2.2.2 Advances in impact assessment
Application of the standard IPCC impact approach has expanded significantly since the TAR. The importance of providing a socio-economic and technological context for characterising future climate conditions has been emphasised, and scenarios assuming no climate policy to restrict greenhouse gas (GHG) emissions have been contrasted with those assuming GHG stabilisation (e.g., Parry et al., 2001; see also Sections 18.104.22.168 and 22.214.171.124). The use of probabilities in impact assessments, presented as proof-of-concept examples in the TAR (Mearns et al., 2001), is now more firmly established (see examples in Section 2.4.8). Some other notable advances in impact assessment include: a reassessment of bioclimatic niche-based modelling, meta-analyses summarising a range of assessments, and new dynamic methods of analysing economic damages. Nevertheless, the climate-sensitive resources of many regions and sectors, especially in developing countries, have not yet been subject to detailed impact assessments.
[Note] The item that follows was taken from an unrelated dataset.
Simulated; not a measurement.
{"film": "amorphous In–Ga–Zn oxide (In:Ga:Zn = 4:2:3)", "defect": "an oxygen vacancy", "method": "Plane-wave PAW DFT in VASP 6.6.1, with the potentials In_d, Ga_d_GW, Zn, O and H, at 450 eV, in a periodic amorphous cell of about 72 metal atoms, made self-consistent at the one k-point (¼, ¼, ¼). Each run begins with a rough one in PBEsol, which in a charged cell gives a BRMIX warning, as it starts from neutral atoms. Every run is a single point at a structure that r²SCAN relaxed in our DFT code, in a cell that a learned potential had quenched. A defect's structure is a minimum from a search about one site. It needn't be the lowest there, nor its charge the stable one. The cell has one defect for about 100 O, and a uniform background cancels any charge. Its O are matched to the perfect film's by the least movement, which also names any vacant site, and a distance from the defect is from the nearest of that site and its H. r²SCAN and LAK are meta-GGAs, and HSE06 is a screened hybrid. A shift is a core electron's binding energy, as XPS sees it, less its element's mean in the perfect cell. An initial-state shift has no hole, and is that of the depth of r²SCAN's 1s level, for the metals too. A shift with the hole comes from the cost in total energy of taking an electron from one atom's O 1s, In 3d, Ga 2p or Zn 2p shell and out of the cell, while the valence electrons relax, without spin, and the atoms and the other core electrons are held. That cost less the 1s level's depth is set against its mean over eight O, or two atoms of that metal, drawn at random from the perfect cell, and the difference is added to the initial-state shift. A defect's cell is aligned with the perfect one on the levels of the half of the atoms that lie furthest from the defect. The atoms described are any hydroxyl's O, the nearest metal to any H on metal and, where electrons are trapped, the nearby metal or pair of metals whose spheres gain most s electrons in r²SCAN. Beside an H, those must also match the metals that hold the electrons in our DFT code. In a few per cent of traps, the second metal so chosen holds little of them. If that leaves no O or no metal, the most changed one is added, which is that within 4 Å whose 1s level the defect moves most, up or down. In, Ga and Zn count as bonded to O within 2.65, 2.35 and 2.5 Å, and to H within 2.45, 2.2 and 2.25, and H to O within 1.3.", "film's_making": "The film is modelled by 6 cubic, periodic and stoichiometric cells of 168 atoms, with no surface and no hydrogen of their own. A learned potential cooled each from a melt, at 10 K/ps from 1,900 to 700 K, at no pressure. 2 more of this film's cells were dropped for beginning to crystallise. r²SCAN relaxed the cells to zero pressure, though a cube keeps a shear stress of about 1 GPa, and aged them: it put a vacancy (neutral, and +2) or a proton at each O, or a hydride beside each metal atom, relaxed, undid that and relaxed again, and kept any form that was over 0.04 eV lower with no O–O or metal–metal bond. A wider search can still find lower ones. A sputtered or ALD film isn't made so, and its structure may differ.", "known_errors": "An initial-state shift can have the wrong sign beside a defect: in our first 450 or so defects, r²SCAN's hole added 0.4 to 1.0 eV at a hydroxyl, and took 0.3 to 1.0 eV from a metal with trapped electrons, 0.2 ± 0.1 from a hydride's metal and 0.1 ± 0.2 from an O beside a vacancy. Beside a charged defect that was alone, with no free carriers, the shifts would be roughly 0.2 eV higher for each positive charge and lower for each negative one, which can be 100% of them, and that isn't added. The few drawn atoms leave the zero of the shifts with a hole unsure by about 0.04 eV, or 8% of a shift of 0.5 eV. In five defects' cells, a cutoff of 600 eV or four k-points moved r²SCAN's shifts by at most 0.01 eV, or 2% of their mean size. Between gases, such shifts were within about 5% of those of PySCF with all electrons, though each metal had only two or three gases. No larger cell was tried, and no second code has repeated a film.", "lab_check": "Against hydroxyls' measured O 1s shifts in eight crystalline hydroxides and oxyhydroxides, r²SCAN's were 13% (0.15 eV) off on average, mostly too small, which passes our bar of 25%. LAK's were 11% off, and HSE06's 12%. In amorphous InGaZnO₄, ZnGa₂O₄ and ZnAl₂O₄, seven separations of O 1s from a metal's line, less the same in that metal's own oxide, were 78% (0.19 eV) off in r²SCAN, which misses that bar, though the sources themselves scatter by about 0.3 eV. The shifts of metal–metal bonds in GaSe and InSe had the right sign and were 33% too small, but are too few for a test. No shift at a vacancy or a hydride was checked.", "series": "XPS shifts: oxygen vacancies in amorphous In–Ga–Zn oxide (In:Ga:Zn = 4:2:3)", "cell": {"name": "cell 3, site 76", "atoms_with_no_defect": "In32 Ga16 Zn24 O96", "side_Å": 13.0, "film's_density_g/cm³": 6.04}, "charge": "+2", "metals_about_the_vacant_site_in_the_perfect_film": "In4", "atoms_within_4_Å_of_the_defect_or_described_below,_by_their_numbers_in_this_cell,_xyz_in_Å": "the vacant site: 0.00 0.00 0.00; In 27: 0.72 1.47 1.56; O 140: 0.67 -1.68 -1.39; In 16: -1.81 1.02 -0.99; O 93: -0.75 2.33 0.31; O 127: -2.35 -0.01 0.88; In 0: 1.50 0.09 -2.09; In 29: -1.30 -1.66 1.51; O 87: -0.08 1.34 -2.31; O 74: 0.00 -0.26 2.82; O 77: 2.31 0.10 1.64; O 99: 0.56 -2.56 1.62; O 150: 2.91 1.15 -0.93; In 26: -1.20 -2.12 -2.19; O 156: -2.40 -0.50 -2.25; O 80: -1.69 -2.88 -0.23; Ga 46: 1.66 -1.19 2.84; Zn 50: 3.62 -0.38 0.17; In 10: 1.22 -3.45 -0.18; O 119: 1.58 3.33 0.91; Ga 34: 0.03 3.96 -0.20", "about_this_form": ["The perfect film here is a lower form of the cell, to which the search for this defect led, though the drawn atoms are the first form's."], "atoms": [{"line": "O 1s of atom 140", "is": "the most changed O within 4 Å", "neighbours_(and_how_many_O_each_metal_has)": "In at 2.08 Å (4 O), In at 2.09 Å (5 O), In at 2.21 Å (6 O)", "from_the_defect_Å": 2.28, "in_the_perfect_film": "In at 2.07 Å (5 O), In at 2.13 Å (5 O), In at 2.16 Å (6 O)", "moved_from_there_Å": 0.55, "initial-state_shift_in_r²SCAN_eV": 0.37, "of_which_the_change_from_the_perfect_film_eV": 0.54, "shift_with_the_hole_eV": {"r²SCAN": 0.04, "LAK": 0.07, "HSE06": 0.06}}, {"line": "In 3d of atom 27", "is": "the most changed metal within 4 Å", "neighbours": "O at 2.10, 2.11, 2.13, 2.15 and 2.26 Å; nearest metal Ga at 3.10 Å", "from_the_defect_Å": 2.26, "in_the_perfect_film": "O at 2.09, 2.14, 2.16, 2.18, 2.35 and 2.38 Å; nearest metal Ga at 3.15 Å", "moved_from_there_Å": 0.17, "initial-state_shift_in_r²SCAN_eV": 0.47, "of_which_the_change_from_the_perfect_film_eV": 0.47, "shift_with_the_hole_eV": {"r²SCAN": 0.38, "LAK": 0.4, "HSE06": 0.43}}], "other_atoms_within_4_Å": {"columns": "the atom (and its neighbours), its distance from the defect in Å, its initial-state shift in r²SCAN, and the change in that from the perfect film, in eV", "rows": ["In 16 (5 O, was 6 O) 2.30 -0.29 0.46", "O 93 (In2Ga, was In3Ga) 2.46 0.11 0.50", "O 127 (In3) 2.51 -0.17 0.49", "In 0 (4 O, was 5 O) 2.57 0.18 0.42", "In 29 (5 O, was 6 O) 2.60 -0.04 0.42", "O 87 (In2Zn) 2.67 -0.10 0.54", "O 74 (In2GaZn) 2.83 0.12 0.26", "O 77 (InGaZn2) 2.83 0.17 0.34", "O 99 (In2GaZn, was In2Zn) 3.08 -0.04 0.46", "O 150 (In3Zn) 3.27 -0.14 0.13", "In 26 (5 O) 3.28 0.08 0.17", "O 156 (In2Zn) 3.32 -0.29 0.21", "O 80 (In2Ga) 3.35 0.30 0.26", "Ga 46 (5 O, was 4 O) 3.50 0.20 0.15", "Zn 50 (5 O) 3.65 -0.35 0.03", "In 10 (6 O) 3.67 0.31 0.23", "O 119 (In2Ga2) 3.80 -0.22 -0.07", "Ga 34 (5 O) 3.96 0.01 0.16"]}, "initial-state_shifts_in_r²SCAN_of_the_cell's_95_O": {"mean_change_from_the_perfect_film_of_the_11_within_4_Å_eV": 0.33, "greatest_eV": {"here": 0.88, "at_the_same_sites_in_the_perfect_film": 0.9}, "number_over_+0.8_eV": {"here": 2, "at_the_same_sites_in_the_perfect_film": 2}}, "rough_addition_to_the_shifts_beside_the_defect_if_it_were_alone,_with_no_background_or_free_carriers,_as_a_point_charge_in_the_film's_calculated_static_permittivity_eV": 0.39, "mean_seconds_for_one_hole_on_16_vCPUs,_with_the_last_two_starting_from_r²SCAN's_orbitals": {"the start in PBEsol": 246, "r²SCAN": 401, "LAK": 532, "HSE06": 2296}, "run_times": ["r²SCAN ground state, with core levels and field gradients, in VASP, 2 runs (167 to 168 atoms): 560 to 651 s each on 16 vCPUs (AMD EPYC).", "single points with a core hole in r²SCAN, then LAK, then HSE06, in VASP, 2 runs (167 atoms): 3,281 to 3,672 s each on 16 vCPUs (AMD EPYC, Intel Xeon).", "LAK ground state, with core levels and field gradients, in VASP (167 atoms): 704 s on 16 vCPUs (AMD EPYC).", "HSE06 ground state, with core levels and field gradients, in VASP (167 atoms): 3,250 s on 16 vCPUs (Intel Xeon)."]}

Recent observational evidence of climatic warming, along with the availability of digital species distribution maps and greatly extended computer power has emboldened a new generation of bioclimatic niche-based modellers to predict changes in species distribution and prevalence under a warming climate using correlative methods (e.g., Bakkenes et al., 2002; Thomas et al., 2004; see also Chapter 4, Section 4.4.11). However, the application of alternative statistical techniques to the same data sets has also exposed significant variations in model performance that have recently been the subject of intensive debate (Pearson and Dawson, 2003; Thuiller et al., 2004; Luoto et al., 2005; Araújo and Rahbek, 2006) and should promote a more cautious application of these models for projecting future biodiversity.
A global-scale, meta-analysis of a range of studies for different sectors was conducted by Hitz and Smith (2004) to evaluate the aggregate impacts at different levels of global mean temperature. For some sectors and regions, such as agriculture and the coastal zone, sufficient information was available to summarise aggregated sectoral impacts as a function of global warming. For other sectors, such as marine biodiversity and energy, limited information allowed only broad conclusions of low confidence.
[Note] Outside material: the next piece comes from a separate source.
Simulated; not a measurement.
{"material": "amorphous Y₀.₈Zn₀.₂O₁.₄ on GaN", "family": "amorphous insulators on GaN and silicon carbide", "design": {"channel": "GaN", "host": "Y", "guest": "Zn", "share": 0.2, "nitrogen": 0}, "what": "one periodic stack of amorphous Y₀.₈Zn₀.₂O₁.₄ and GaN(0001), with two interfaces", "formula": "Ga120Y36Zn9H18N120O72", "method": "Quenched from the melt with the learned potential PET-MAD, and partly relaxed in r²SCAN with the channel's inner planes held. The barriers use this stack's line-up, HSE06 edges for the channel, and dielectric-dependent PBE0 edges for the vibrating glass. The channel is two mirrored halves, whose backs are capped with hydrogen and face each other across a gap.", "check_against_measurements": {"summary": "Barriers for holes were compared with 18 photoemission values from three groups, mostly of simple oxides on GaN. A change of insulator within one group's values was 0.63 eV off, against 1.03 eV for predicting no change, but among the metal oxides alone it was hardly better than predicting no change. Barriers for electrons failed the same check (1.6 eV off, no better than no change), and oxynitrides, the interface's own dipole and the other properties are unchecked.", "properties": {"barrier for holes": {"bar": "missed, with an error in a change of 0.63 eV, where 0.5 was allowed and predicting no change gives 1.03", "least_change_taken_as_resolved": "0.65 eV"}}, "failed": {"barrier for electrons": "an error in a change of 1.63 eV, against a bar of 0.50 and 1.60 for predicting no change"}}, "known_limit": "Against 12 measured cases on GaN and SiC, ten of this method's conduction edges were within about 0.8 eV, as often high as low. MgO's was about 3 eV too low, and that of an oxide of Al and Ti 1.5 eV too high. So a change in the barrier for electrons between insulators was no better than predicting none.", "caveats": ["By our own rule, a cell is partly crystallised if its cations' strongest Bragg peak is over half a perfect crystal's. Glassy ones have 0.15 to 0.4 of it, and some lie between.", "The hybrid's gaps of these glasses can miss those of real films by about 2 eV either way. Silica's is 9.9 eV against a measured 8.9 (Afanas'ev and Stesmans, 2000), and MgO's barriers on GaN are 2.3 eV for holes and 0.1 for electrons, against a measured 1.2 and 2.8 (Supardan and colleagues, 2019)."], "quench_ps": 13.8, "partly_crystallised": false, "strongest_bragg_peak_of_the_cations": 0.429, "barriers_ev": {"electrons": 0.584, "holes": 1.584}, "r2scan_gap_at_one_k_point_ev": 2.405, "largest_force_left_ev_angstrom": 0.04, "structure_from_learned_potential": {"lattice_angstrom": [[9.567, 5.524, 0.0], [-9.567, 5.524, 0.0], [0.0, 0.0, 46.832]], "sites_fractional": [["Ga", 0.9985, 0.5019, 0.5995], ["Ga", 0.1632, 0.8357, 0.5981], ["Ga", 0.9992, 0.9964, 0.5974], ["Ga", 0.1667, 0.3347, 0.5998], ["Ga", 0.3365, 0.6672, 0.596], ["Ga", 0.3292, 0.1641, 0.6011], ["Ga", 0.5002, 0.4964, 0.6009], ["Ga", 0.6621, 0.8315, 0.5969], ["Ga", 0.4968, 0.9981, 0.6017], ["Ga", 0.6647, 0.3316, 0.5983], ["Ga", 0.83, 0.6645, 0.5996], ["Ga", 0.8301, 0.163, 0.5999], ["N", 0.1658, 0.6667, 0.5854], ["N", 0.3331, 0.0006, 0.5859], ["N", 0.1657, 0.1671, 0.5858], ["N", 0.3346, 0.4975, 0.5854], ["N", 0.4988, 0.8368, 0.5844], ["N", 0.4966, 0.33, 0.5859], ["N", 0.6629, 0.6627, 0.5855], ["N", 0.8325, 0.9997, 0.585], ["N", 0.6641, 0.1629, 0.5862], ["N", 0.8319, 0.4996, 0.5854], ["N", 0.9955, 0.8292, 0.5843], ["N", 0.9976, 0.3332, 0.5865], ["Ga", 0.1661, 0.6666, 0.5436], ["Ga", 0.334, 0.0006, 0.5443], ["Ga", 0.1674, 0.1672, 0.544], ["Ga", 0.334, 0.499, 0.5437], ["Ga", 0.5001, 0.8349, 0.5432], ["Ga", 0.499, 0.3328, 0.5442], ["Ga", 0.666, 0.6654, 0.5439], ["Ga", 0.8335, 0.0006, 0.5435], ["Ga", 0.666, 0.1656, 0.5443], ["Ga", 0.8333, 0.5002, 0.5438], ["Ga", 0.9993, 0.8325, 0.5432], ["Ga", 0.9997, 0.3333, 0.5443], ["N", 0.0, 0.5, 0.53], ["N", 0.1667, 0.8333, 0.53], ["N", 0.0, 0.0, 0.53], ["N", 0.1667, 0.3333, 0.53], ["N", 0.3333, 0.6667, 0.53], ["N", 0.3333, 0.1667, 0.53], ["N", 0.5, 0.5, 0.53], ["N", 0.6667, 0.8333, 0.53], ["N", 0.5, 0.0, 0.53], ["N", 0.6667, 0.3333, 0.53], ["N", 0.8333, 0.6667, 0.53], ["N", 0.8333, 0.1667, 0.53], ["Ga", 0.0, 0.5, 0.4882], ["Ga", 0.1667, 0.8333, 0.4882], ["Ga", 0.0, 0.0, 0.4882], ["Ga", 0.1667, 0.3333, 0.4882], ["Ga", 0.3333, 0.6667, 0.4882], ["Ga", 0.3333, 0.1667, 0.4882], ["Ga", 0.5, 0.5, 0.4882], ["Ga", 0.6667, 0.8333, 0.4882], ["Ga", 0.5, 0.0, 0.4882], ["Ga", 0.6667, 0.3333, 0.4882], ["Ga", 0.8333, 0.6667, 0.4882], ["Ga", 0.8333, 0.1667, 0.4882], ["N", 0.1667, 0.6667, 0.4745], ["N", 0.3333, 1.0, 0.4745], ["N", 0.1667, 0.1667, 0.4745], ["N", 0.3333, 0.5, 0.4745], ["N", 0.5, 0.8333, 0.4745], ["N", 0.5, 0.3333, 0.4745], ["N", 0.6667, 0.6667, 0.4745], ["N", 0.8333, 1.0, 0.4745], ["N", 0.6667, 0.1667, 0.4745], ["N", 0.8333, 0.5, 0.4745], ["N", 0.0, 0.8333, 0.4745], ["N", 1.0, 0.3333, 0.4745], ["Ga", 0.1667, 0.6667, 0.4327], ["Ga", 0.3333, 1.0, 0.4327], ["Ga", 0.1667, 0.1667, 0.4327], ["Ga", 0.3333, 0.5, 0.4327], ["Ga", 0.5, 0.8333, 0.4327], ["Ga", 0.5, 0.3333, 0.4327], ["Ga", 0.6667, 0.6667, 0.4327], ["Ga", 0.8333, 1.0, 0.4327], ["Ga", 0.6667, 0.1667, 0.4327], ["Ga", 0.8333, 0.5, 0.4327], ["Ga", 0.0, 0.8333, 0.4327], ["Ga", 1.0, 0.3333, 0.4327], ["N", 0.0, 0.5, 0.4191], ["N", 0.1667, 0.8333, 0.4191], ["N", 0.0, 0.0, 0.4191], ["N", 0.1667, 0.3333, 0.4191], ["N", 0.3333, 0.6667, 0.4191], ["N", 0.3333, 0.1667, 0.4191], ["N", 0.5, 0.5, 0.4191], ["N", 0.6667, 0.8333, 0.4191], ["N", 0.5, 0.0, 0.4191], ["N", 0.6667, 0.3333, 0.4191], ["N", 0.8333, 0.6667, 0.4191], ["N", 0.8333, 0.1667, 0.4191], ["Ga", 0.0, 0.5, 0.3773], ["Ga", 0.1667, 0.8333, 0.3773], ["Ga", 0.0, 0.0, 0.3773], ["Ga", 0.1667, 0.3333, 0.3773], ["Ga", 0.3333, 0.6667, 0.3773], ["Ga", 0.3333, 0.1667, 0.3773], ["Ga", 0.5, 0.5, 0.3773], ["Ga", 0.6667, 0.8333, 0.3773], ["Ga", 0.5, 0.0, 0.3773], ["Ga", 0.6667, 0.3333, 0.3773], ["Ga", 0.8333, 0.6667, 0.3773], ["Ga", 0.8333, 0.1667, 0.3773], ["N", 0.1667, 0.6667, 0.3636], ["N", 0.3333,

Dynamic methods are superseding statistical methods in some economic assessments. Recent studies account, for example, for the role of world markets in influencing climate change impacts on global agriculture (Fischer et al., 2002), the effect on damage from sea-level rise when assuming optimal adaptation measures (Neumann et al., 2000; Nicholls and Tol, 2006), the added costs for adapting to high temperatures due to uncertainties in projected climate (Hallegatte et al., 2007), and increasing long-term costs of natural disasters when explicitly accounting for altered extreme event distributions (Hallegatte et al., 2006). The role of economic dynamics has also been emphasised (Fankhauser and Tol, 2005; Hallegatte, 2005; Hallegatte et al., 2006). Some new studies suggest damage overestimations by previous assessments, while others suggest underestimations, leading to the conclusion that uncertainty is likely to be larger than suggested by the range of previous estimates.